Prime residential property in London is at tipping point of a recovery, according to the manager of the Prime London Capital fund, who says investors should see the benefits within the next six months.
Stephen Yorke says historical figures indicate prices of homes in central London are set for a v-shaped rise. Between December 1989 and December 1992, Savills Research shows prime London residential property fell 32%. However, in the next two years it rose by 30%.
From September 2007, the peak of the market, until March 2009 prime London property fell 27%. Also during the late 1980s and early 1990s sterling depreciated significantly – as it has done recently.
Yorke says: “Will history repeat itself? What we do know for sure is that recoveries in prime London are v-shaped . The stock tends to be owned by wealthy people and it is unusual for them to sell when prices are low. They tend to sell when the market rises. When demand starts to pick up there will be a supply squeeze – then we will get big moves of 10% or 15%.”

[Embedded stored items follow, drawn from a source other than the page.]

Relaxed crystal structures

BaCu3Ga5 (P6/mmm), relaxed in r2SCAN:
{"group": "P6/mmm", "cell": {"a": 4.838, "c": 8.918}, "sites": [["Ba", "1a", 0, 0, 0], ["Cu", "3g", 0.5, 0, 0.5], ["Ga", "1b", 0, 0, 0.5], ["Ga", "4h", "1/3", "2/3", 0.2528]]}

BaCu3Ga5 (I4mm), relaxed in r2SCAN:
{"group": "I4mm", "cell": {"a": 4.4, "c": 16.342}, "sites": [["Ba", "2a", 0, 0, 0], ["Cu", "2a", 0, 0, 0.5855], ["Ga", "2a", 0, 0, 0.4292], ["Ga", "4b", 0, 0.5, 0.1595], ["Ga", "4b", 0, 0.5, 0.335], ["Cu", "2a", 0, 0, 0.2428], ["Cu", "2a", 0, 0, 0.7521]]}

BaCu3Ga5 (Imm2), relaxed in r2SCAN:
{"group": "Imm2", "cell": {"a": 4.582, "b": 4.33, "c": 16.32}, "sites": [["Ba", "2a", 0, 0, 0], ["Ga", "2a", 0, 0, 0.5847], ["Ga", "2a", 0, 0, 0.4159], ["Cu", "2b", 0, 0.5, 0.1622], ["Cu", "2b", 0, 0.5, 0.6618], ["Cu", "2b", 0, 0.5, 0.3306], ["Ga", "2b", 0, 0.5, 0.8419], ["Ga", "2a", 0, 0, 0.2334], ["Ga", "2a", 0, 0, 0.7508]]}

BaCu3Ga5 (P21/m), relaxed in r2SCAN:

Yorke runs the Prime London Capital fund from D&G Investment Management based in Guernsey. The open-ended vehicle was launched in December 2006 and since then it has built up a portfolio of eight properties, all in the residential sector in prime London, with a gross asset value of £10m.
The fund was launched to give access to smaller investors to this asset class. “Prime real estate has been invested in by the world, there are many international players. But you probably need £1m or more to buy a single unit. This fund was created in a structure that allows people to put a small amount in. The minimum investment is £1,000,” says Yorke.
He adds the fund has not suffered the level of redemptions seen by some commercial property funds which forced groups to suspend dealing as each unit is smaller in price compared to a warehouse or office block.
Yorke adds value to each property through the extension of short leases, refurbishment and letting to a range of AAA tenants from a wide variety of sectors.
The manager says there are other signs that a recovery is imminent. He is encouraged by the level of interest in this area of the property market and points out it offers extra value to overseas investors who can take advantage of the fall in sterling.
“Fluctuations in currency are very important to prime London and currently it is a lot cheaper in foreign currencies.”
He also says the number of transactions have begun to pick up and lots of buyers are registering with estate agents in the past two months.